Near Bergen, we visited one of the smallest German towns I have ever been in. Surrounded by rolling green hills, Doro’s parents live in a house which was first built in the late 1700s, re-built in the mid-1800s, and which Doro’s great-grandfather purchased in 1905.
Doro’s dad did a lot of work over the last 20 years restoring the house, and in the garden as well.
He has done a great job. At a very young 80 years of age, Doro’s dad took us around the workshop and the gardens where he’s done most of his work since his unofficial “retirement”.
Doro’s parents speak primarily Platt-Deutsch, which is kind of a country accent in German. It uses different words, doesn’t really have the same kinds of endings for words, and sometimes leaves words out altogether.
It is possible to understand Platt-Deutsch, but I *really* have to tune in to understand it. It was good practice.
In the garden at Doro’s parents, there is a huge variety of apple trees (6-7 varieties), grapes, raspberries, blackberries, plums, mint, and a full garden of vegetables.

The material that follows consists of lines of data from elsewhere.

Calculated properties

Formula	Symmetry	Case	Method	Remark	Result
uncovered (0001) face of ruthenium	-	surface Ru atom (bonded to H and 9 Ru; level with the adsorbate-free surface's top heavy atom; one of 3 alike) beside the adsorbed product of the step H2O → OH* + H* (H2O dissociates at a bond to H), adsorption density 0.99 nm⁻²	r²SCAN on r²SCAN+rVV10 geometries	the product may have lower forms	ground-state Bader charge of Ru 0.02 e; Bader charge on Ru in the core-hole state, including the charge of the hole -0.26 e; spread of the Ru 3d5/2 initial-state shifts across like atoms (highest minus lowest) 0.09 eV
methylated a-SiO2 slab modeling SiOCH, bearing 2.8 Si-CH3 groups and 1.4 OH groups per nm²	-	reaction Ru(dmbd)(CO)3 → Ru(dmbd)(CO)2* + CO (Ru(dmbd)(CO)3 = tricarbonyl(2,3-dimethylbutadiene)ruthenium) at a full inhibitor layer of (dimethylamino)trimethylsilane (bound by SiMe3(NMe2) + H* → SiC3H9* + C2H7N; 0.7 per nm²), surface cell area 1.45 nm², p = 10 Pa	transition-state theory on HSE06-D3(BJ)//r²SCAN+rVV10	not checked against measurements; a product has no bond to the surface, and might desorb; from a constrained structure, not a true saddle; one patch of a glass that a learned potential made; the slab may have a lower form; with estimated vibrations	log10 of the rate constant of the reverse reaction in s⁻¹ at 250 °C 9.2
am-InGaZnO4	-	O atom (bonded to 2 In, 1 Ga and 1 Zn; 3.15 Å from the defect) at an O vacancy (charge +2; the missing O was bonded to 1 In and 2 Ga; nearest metals Ga at 1.9 Å, Ga at 2.2 Å, In at 2.3 Å, Zn at 2.8 Å and Zn at 2.9 Å)	r2SCAN	not checked against measurements; a learned potential made the glass; without the cell's charged background, about 0.2 eV higher per unit of positive charge; with the core hole its sign may differ	O 1s binding energy shift in the initial-state approximation, relative to the O mean in the pristine film 0.12 eV; O 1s binding energy shift without final-state effects, relative to the same atom in the absence of the defect 0.16 eV
lacunar spinel GaTa4Se8	-	crystal structure from r2SCAN	LAK	-	Fermi velocity averaged over the Fermi surface 1.60 ×10⁵ m/s
gas-phase dissociative electron attachment e⁻ + ZnMe(dmae) → ZnMe + dmae⁻	-	dmae: 2-dimethylaminoethoxo	r²SCAN-D4//ωB97X-D3(BJ)	not checked against measurements	thermodynamic threshold energy at 0 K 2.35 eV
amorphous multicomponent oxide with In, Ga and Zn cations in a mole ratio of 3:1:2	-	In atom (bonded to 5 O; 2.42 Å from the defect) at an O vacancy (charge +2; the missing O was bonded to 3 In and 1 Zn; nearest metals In at 2.4 Å, In at 2.4 Å, In at 2.4 Å, Zn at 2.9 Å and In at 3.2 Å)	HSE06 on r²SCAN geometries	such values missed their lab check, which had only other elements; a learned potential made the glass	¹¹⁵In quadrupolar coupling constant C_Q 266 MHz
w-GaN:In with In at 8.33% of cation sites	-	no applied stress, one SQS realization with cell contents Ga44In4N48	HSE06	the same calculation in r2SCAN+rVV10 missed its lab check	high-frequency dielectric constant perpendicular to the c axis 5.20; ε∞,∥ 5.35
polar orthorhombic (space group No. 29) HfO2 co-substituted with Y (12.5% of cation sites) and Ti (6.25% of cation sites) plus compensating O-site vacancies (3.12% of O sites)	-	mechanically free, single Hf26Y4Ti2O62 SQS, monodomain, long axis as 1, polarization as 3, sign of P taken from the fluorite reference	HSE06	not checked against measurements; the polar phase is strongly distorted	stiffness matrix element C44 78 GPa; stiffness matrix element C55 67 GPa; stiffness matrix element C66 91 GPa
phosphorus at the Σ5 (210)[001] symmetric tilt grain boundary in fcc rhodium	-	solute coverage of one atom per 0.81 nm²	RPBE	the same calculation in r2SCAN missed its lab check	segregation energy at the most stable site, relative to a substitutional site in bulk Rh (negative = favorable segregation) -1.84 eV
Heusler ScPd2Sn	-	crystal structure from r2SCAN	PBEsol + Boltzmann transport with a constant mean free path	the same calculation in r2SCAN missed its lab check	295 K Hall concentration (unsigned, from the mean Hall coefficient) 1.59 ×10²² cm⁻³; μH/λ at 295 K (mean free path λ in nm) 2.79 cm2/V·s
gaseous InF3(PMe3)	-	name: trifluoro(trimethylphosphine)indium	B2GP-PLYP-D3(BJ)//ωB97X-D3(BJ)	not checked against measurements	vertical ionization energy 10.61 eV; AIE (cation is a loosely bound fragment complex) 9.01 eV; adiabatic EA 0.98 eV; negative-ion vertical detachment energy 2.53 eV
gas-phase reaction MoCpH(CO)3 + H2 → MoH2(CO)3 + CpH	-	-	ωB97M(2)//PBE0-D3(BJ)	not checked against measurements; the saddle lies below the separated products; oxidative addition wasn't searched	Δ‡H (one step, 298 K, from separated reactants) 269.0 kJ mol⁻¹
gaseous Sn2F4 in the saturated vapor over solid Sn2F4	-	molecules joined by long bonds, space group C2/c, 4 formula units per primitive cell	r²SCAN-D4//rev-vdW-DF2	the same calculation in rev-vdW-DF2 missed its lab check on differences between like compounds; melting and decomposition are ignored	yi at T_sat(1 Torr) 0.75
uncovered (100) face of copper	-	surface Cu atom (bonded to 8 Cu, and to O of the adsorbate; 0.1 Å above the adsorbate-free surface's top heavy atom; one of 4 alike) beside reacted O3 (split into O (on Cu) and O2 (on Cu)), adsorption density 0.99 nm⁻²	r²SCAN+rVV10	other products may be lower	shortest Cu–Cu bond length 2.45 Å; upper end of the Cu–Cu bond-length range 2.62 Å; d(Cu–O_ads) 1.91 Å
the reaction C2H2* → 2 CH* on W(110)	-	-	harmonic transition-state theory on RPBE//rev-vdW-DF2	-	log10(kf/s⁻¹) at 200 °C 2.2; log10(kf/s⁻¹) at 300 °C 4.2; log10(kf/s⁻¹) at 400 °C 5.6; log10 of the reverse rate constant in s⁻¹ at 300 °C, per site at unit coverages 0.9; log10 of the fraction of gas-phase collisions with the surface that lead to reaction at 300 °C 0.0
rutile GeO2	-	vacancy-vacancy pair (V_O–V_Ge), charge -1, spin 1/2, about Cs symmetry, nucleus: Ge with 6 O at 1.87 to 1.90 Å, 1.9 Å from the atom with the most spin	HSE06	-	e²qQ/h of ⁷³Ge 13.5 MHz; electric field gradient asymmetry parameter 0.17; Voronoi atomic spin population ρ -0.008 electrons; s-orbital spin population in the atom's PAW sphere -0.004 electrons; atomic p spin population ρp (PAW sphere) -0.009 electrons; atomic d spin population ρd (PAW sphere) -0.001 electrons
the gas-phase dissociative ionization e⁻ + GeH2F2 → GeH2F⁺ + F + 2 e⁻	-	-	CCSD(T)//ωB97X-D3(BJ)	not checked against measurements	thermodynamic threshold energy at 0 K 13.83 eV
the reaction SiHOH* → OH* + SiH* on Mo(111)	-	-	RPBE//rev-vdW-DF2	not checked against measurements	reaction energy relative to isolated adsorbed species, without coadsorbate interactions -0.28 eV
Ni2Si	Pnma	boron replacing silicon	RPBE + defect scattering theory	not checked against measurements	direction-averaged residual resistivity per atomic percent in the dilute limit 5.39 μΩ cm per at.%
m-HfO2	-	hydrogen replacing oxygen, O site with CN = 3, charge q = -1, H off-site in the optimized geometry, carrier scattering excluded, defect conc. 1E20/cm³	PBEsol (partly with r²SCAN force constants) + T-matrix and Boltzmann transport	the same calculation in r2SCAN missed its lab check on dopants that give free carriers; the defect's scattering is probably a little low; the change in the bonds probably reaches beyond the atoms calculated; the host's anharmonic force constants fit less well than usual; rough, as an atom is too loosely held to be harmonic	average phonon-defect scattering rate at 1.5 THz due to force-constant changes only 12 ns⁻¹; average phonon-defect scattering rate at 2 THz due to force-constant changes only 81 ns⁻¹; average phonon-defect scattering rate at 3 THz due to force-constant changes only 65 ns⁻¹; average phonon-defect scattering rate at 4 THz due to force-constant changes only 67 ns⁻¹; average phonon-defect scattering rate at 6 THz due to force-constant changes only 76 ns⁻¹; average phonon-defect scattering rate at 8 THz due to force-constant changes only 100 ns⁻¹
Cl2 adsorbed on the chlorine-terminated Si0.5Ge0.5(100) surface with a (2×1) dimer reconstruction and a single Cl on each dimer atom	-	coverage 0.82 per nm², reacted: split into 2 × Cl (on Si), 1 Cl-Cl bond opened	ωB97M-V//r²SCAN+rVV10	not checked against measurements; one random arrangement of the alloy; other products may be lower	reactive adsorption energy E_ads vs. gas-phase adsorbate (more negative = stronger binding) -1.97 eV
bilayer of H-MoSTe (S-Mo-Te from the bottom) on WSe2 in AbA BcB stacking	-	sites labeled bottom to top, uppercase for anions and lowercase for cations, strained to the same lattice parameter	r²SCAN+rVV10	not checked against measurements	computed energy band gap 0.5 eV
gaseous tetraethoxotitanium (Ti(OEt)4)	-	C atom (bonded to 3 H and C; one of 4 alike), isolated molecule	r²SCAN ΔSCF on r²SCAN+rVV10 geometries	-	binding energy Eb of the carbon 1s level with respect to the vacuum level on a scale anchored to one measured peak 290.40 eV; C 1s CLS relative to C coordinated to 4 H in an isolated CH4 molecule -0.44 eV; initial-state contribution to the C 1s core-level shift relative to C bonded to 4 H in gas-phase CH4 0.33 eV; C 1s BE shift due to final-state effects, referenced to C with 4 bonded H neighbors in CH4 vapor -0.77 eV
interstitial Mo in amorphous Nb2O5	-	+2 charge state, Fermi level at the middle of the gap, averaged over supercells using the most stable site in each	PBEsol on r²SCAN geometries	not checked against measurements; a learned potential made the glass	E_sol (ref. bulk Mo) -1.47 eV; solution energy (atomic Mo reference) -8.59 eV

We raided all of them. I ate more apples (maybe 7 or 8 medium sized apples?) than I’ve ever had in one sitting. They were so delicious.
It’s really nice to be back in the countryside with a bit of crispness in the air. Fall is definitely coming.
It’s also nice to be back to cooler evenings with the mountain air feeling. We’ve not really had that since leaving New Zealand, and not really lived in that feeling since leaving Ecuador.
It’s nice to be able to feel the start of the seasons changing again, and wonderful to have a quiet and relaxing night in the slower-paced countryside of Germany.